<<< Date Index >>>     <<< Thread Index >>>

Re: Sun single-CPU DOS



On Wed, 24 May 2006, Mike O'Connor wrote:

> :Sun says it is jabber, which is why I put it quotes. Since they have not
> :replicated in lab, they are jumping to conclusions. Yes, I agree,
> :it is very specific and the backline engineer usage appears 'stretching 
> things'
> Most Sun adapters have an actual jabber counter that netstat -k will
> spew out for you.  You can eliminate ambiguity easily enough.  Here's
> an example I Google'd for:
>
indeed, and using kstat shows count of 0. more ammo in my favor and presented
back to irritating backline.

> netstat -k eri0
> eri0:
> ipackets 525571 ierrors 365 opackets 8446 oerrors 0 collisions 85
> ifspeed 10000000 rbytes 73324309 obytes 1118022 multircv 99205 multixmt
> 6 brdcstrcv 415863
> brdcstxmt 10 norcvbuf 0 noxmtbuf 0 inits 4 rx_inits 8 tx_inits 1
> nocarrier 1 nocanput 0 allocbfail 0 drop 321 pasue_rcv_cnt 0
> pasue_on_cnt 0 pasue_off_cnt 0 pasue_time_cnt 0 txmac_urun 0
> txmac_maxpkt_err 0 excessive_coll 0 late_coll 0 first_coll 35
> defer_timer_exp 0 peak_attempt_cnt 0 jabber 0 no_tmds 0
>
> (see, "jabber")
>
> tx_hang 0 rx_corr 0 no_free_rx_desc 0 rx_overflow 0 rx_hang 0
> rx_align_err 64 rx_crc_err 19 rx_length_err 0 rx_code_viol_err 0
> bad_pkts 321 runt 40 toolong_pkts 279 rxtag_error 0 parity_error 0
> pci_error_interrupt 0 unknown_fatal 0 pci_data_parity_err 0
> pci_signal_target_abort 0 pci_rcvd_target_abort 0 pci_rcvd_master_abort 0
> pci_signal_system_err 0 pci_det_parity_err 0 ipackets64 525571
> opackets64 8446 rbytes64 73324309 obytes64 1118022 pmcap 4
>
> :In this case it's tcp/ip.
> :
> :step 1) telnet to router
> :step 2) ping some remote device on a fast link (like  2GB IP/Sonet)
> :step 3) watch as returning tcp/ip telnet stream DOS's the sun.
> :
> :it is not the cisco ping the is DOS'ing the sun, it is the return stream
> :of !!..!.!!!....!!!..!!!...  (ad infinitum)
>
> Ahhh, so it's just the return traffic from the Cisco printing out all
> those !!..!.!!! stuff (corresponding to whatever it is the the Cisco is
> pinging) that causes all this?  Nifty!  I didn't think that the Cisco
> could print that fast!  I'm fairly certain it should rate-limit/sample
> that output (unless some automated thingy actually cares about that
> output coming from the Cisco).
>

you'd be surprised how fast a gsr can spit out streams of !.!..!..!
(30,000 pps before sun craps out. ;)

> :the nagle comes into play in the tcp-stream not coalescing all the
> :single char tcp/ip packets each with a single ! or . in it.
>
> Makes perfect sense now that I get what the traffic is.  As an aside,
> the Nagle algorithm was designed with telnet explicitly in mind, per
> RFC 896.  But, a lot of folks these days use telnet for stuff apart
> from interactive use, and I could see someone wanting to disable it
> for performance' sake.  For bare-bones stack implementations, Nagle
> may not be there at all.
>
yep.

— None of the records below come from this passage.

Relaxed structures: Co3NiSi8

Biaxial strain was applied to Co3NiSi8 in the (110) plane. Positive strain is tensile. The atoms and the rest of the lattice relaxed, so that the only stress is the imposed one.

Co3NiSi8 (Pm-3m), relaxed in r2SCAN+rVV10 (VASP):
{"group": "Pm-3m", "cell": {"a": 5.315}, "sites": [["Co", "3c", 0, 0.5, 0.5], ["Ni", "1a", 0, 0, 0], ["Si", "8g", 0.252, 0.252, 0.252]]}

Co3NiSi8 (Pm-3m), -1.5% biaxial strain in the (110) plane, relaxed in PBE (VASP):
{"group": "Cmmm", "cell": {"a": 7.48, "b": 7.687, "c": 5.289}, "sites": [["Co", "2b", 0, 0.5, 0], ["Co", "4f", 0.25, 0.25, 0.5], ["Ni", "2a", 0, 0, 0], ["Si", "8n", 0, 0.2521, 0.2483], ["Si", "8o", 0.248, 0.5, 0.2555]]}

Co3NiSi8 (Pm-3m), -3% biaxial strain in the (110) plane, relaxed in PBE (VASP):
{"group": "Cmmm", "cell": {"a": 7.366, "b": 7.772, "c": 5.208}, "sites": [["Co", "2b", 0, 0.5, 0], ["Co", "4f", 0.25, 0.25, 0.5], ["Ni", "2a", 0, 0, 0], ["Si", "8n", 0, 0.2521, 0.2451], ["Si", "8o", 0.2481, 0.5, 0.2583]]}

Co3NiSi8 (Pm-3m), -4.5% biaxial strain in the (110) plane, relaxed in PBE (VASP):
{"group": "Cmmm", "cell": {"a": 7.252, "b": 7.861, "c": 5.128}, "sites": [["Co", "2b", 0, 0.5, 0], ["Co", "4f", 0.25, 0.25, 0.5], ["Ni", "2a", 0, 0, 0], ["Si", "8n", 0, 0.2522, 0.2421], ["Si", "8o", 0.2482, 0.5, 0.261]]}

Co3NiSi8 (Pm-3m), -4.5% biaxial strain in the (110) plane, relaxed in r2SCAN+rVV10 (VASP):
{"group": "Cmmm", "cell": {"a": 7.179, "b": 7.775, "c": 5.076}, "sites": [["Co", "2b", 0, 0.5, 0], ["Co", "4f", 0.25, 0.25, 0.5], ["Ni", "2a", 0, 0, 0], ["Si", "8n", 0, 0.2521, 0.2423], ["Si", "8o", 0.2483, 0.5, 0.2608]]}

Co3NiSi8 (Pm-3m), -4.5% biaxial strain in the (110) plane, other dimensions held, relaxed in PBE (VASP):
{"group": "Cmmm", "cell": {"a": 7.252, "b": 7.594, "c": 5.128}, "sites": [["Co", "2b", 0, 0.5, 0], ["Co", "4f", 0.25, 0.25, 0.5], ["Ni", "2a", 0, 0, 0], ["Si", "8n", 0, 0.2518, 0.2456], ["Si", "8o", 0.2483, 0.5, 0.2575]]}
Relaxed structures: Fe4O5

In Fe4O5, every Fe atom was replaced by Al or Ni. Each began in the structure of Fe4O5, and the atoms and the lattice relaxed within its symmetry.

Al4O5 (Cmcm), unstable to distortion according to a learned potential, relaxed in PBEsol (VASP):
{"group": "Cmcm", "cell": {"a": 3.008, "b": 10.246, "c": 12.04}, "sites": [["Al", "4a", 0, 0, 0], ["Al", "4c", 0, 0.4212, 0.25], ["Al", "8f", 0, 0.3461, 0.6451], ["O", "4c", 0, 0.1875, 0.75], ["O", "8f", 0, 0.1662, 0.0692], ["O", "8f", 0, 0.4634, 0.0992]]}

Al4O5 (Cmcm), held on the lattice of Fe4O5, relaxed in PBEsol (VASP):
{"group": "Cmcm", "cell": {"a": 2.805, "b": 9.553, "c": 12.472}, "sites": [["Al", "4a", 0, 0, 0], ["Al", "4c", 0, 0.4977, 0.25], ["Al", "8f", 0, 0.2363, 0.6197], ["O", "4c", 0, 0.1486, 0.75], ["O", "8f", 0, 0.1685, 0.0674], ["O", "8f", 0, 0.4274, 0.0924]]}
Relaxed structures: R-3c Al2O3(0001) on P-3m1 CaCd2Sb2(0001)

1 cell of Al2O3(0001) on 1 of CaCd2Sb2(0001), with [2-1-10] along [11-20]; the film is strained by −1.8% and −1.8% in the plane and +0.9% along its normal. The learned potential PET-MAD placed the film on the substrate, for up to three pairs of terminations. DFT then relaxed up to 6 Å on each side of the interface, with the rest of the substrate held and the rest of the film rigid, and the same atoms of each slab alone.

It's just not turned on on routers by default, so this one caught
us a little bit by surprise when engineers were running a burn in
test in the lab on an OC-192 card.
(_usually_ you don't cream a router with lots of little packets via
telnet)

> :right. totally agreed. it should not cause the machine to totally lock up.
> :(I specified wrong earlier, btw. Break still works, just nothing else does)
>
> That makes it sound even more like an interrupt issue rather than some
> overall system lock.
>
also to me.

> :> In this particular case, if you're talking about ICMP, and there
> :> really isn't a "jabber"/physical layer issue afoot, the idea is for
> ...
> :getting that someone to not slap a 'jabber' label on things and
> :dismiss it out of hand is where I am currently frustrated beyond
> :belied.
>
> Beyond netstat -k, you can probably use lockstat or other kernel
> profiling tools as I mentioned in my earlier post to give them a
> good idea of where the bug really is.  Interrupt issues aren't
> always going to be cut and dried.  There could be some particular
> flavor of IOS, network adapter, media type, CPU, OS, etc. that
> is more prone or less prone to the problem.
>
> :well, yes, this was all quite accidental in the first place.
> :The solution is really quite easy, don't disable nagle on the
> :cisco in the first place. However, I'm much more concerned about
> :the implications of a normal user being able to DOS the machine and
> :Sun not caring enough to do due dilligence to address the issue.
>
> Judging from the amount of times we've exchanged emails (I should
> have asked for a network diagram sooner to help visualize this :) ),
> sometimes it's not so easy.  And "what is or isn't a DoS" can be a
> grey line where reasonable people may differ.  I could readily see
> someone saying "if you point a stupid amount of traffic at something
> it dies, have you considered just not doing that?".
>

yup. I've got plenty of ammo to throw at irritating and dubiously
self-righteous backline, but sometimes the only way to raise matters
above somebody who doesn't want to admit there is a problem, is
to provide a little community pressure to fix it. (even if it
isn't critical or may be hard to reproduce without appreciably
fast equipment on hand).

A DOS that makes a machine unusable is a DOS. Mis-categorizing it
(on their half) as jabber  is wrong as well as condescending (left
that part out) and just plain irritating from a company that usually
takes operating system availability much more seriously.

        Doug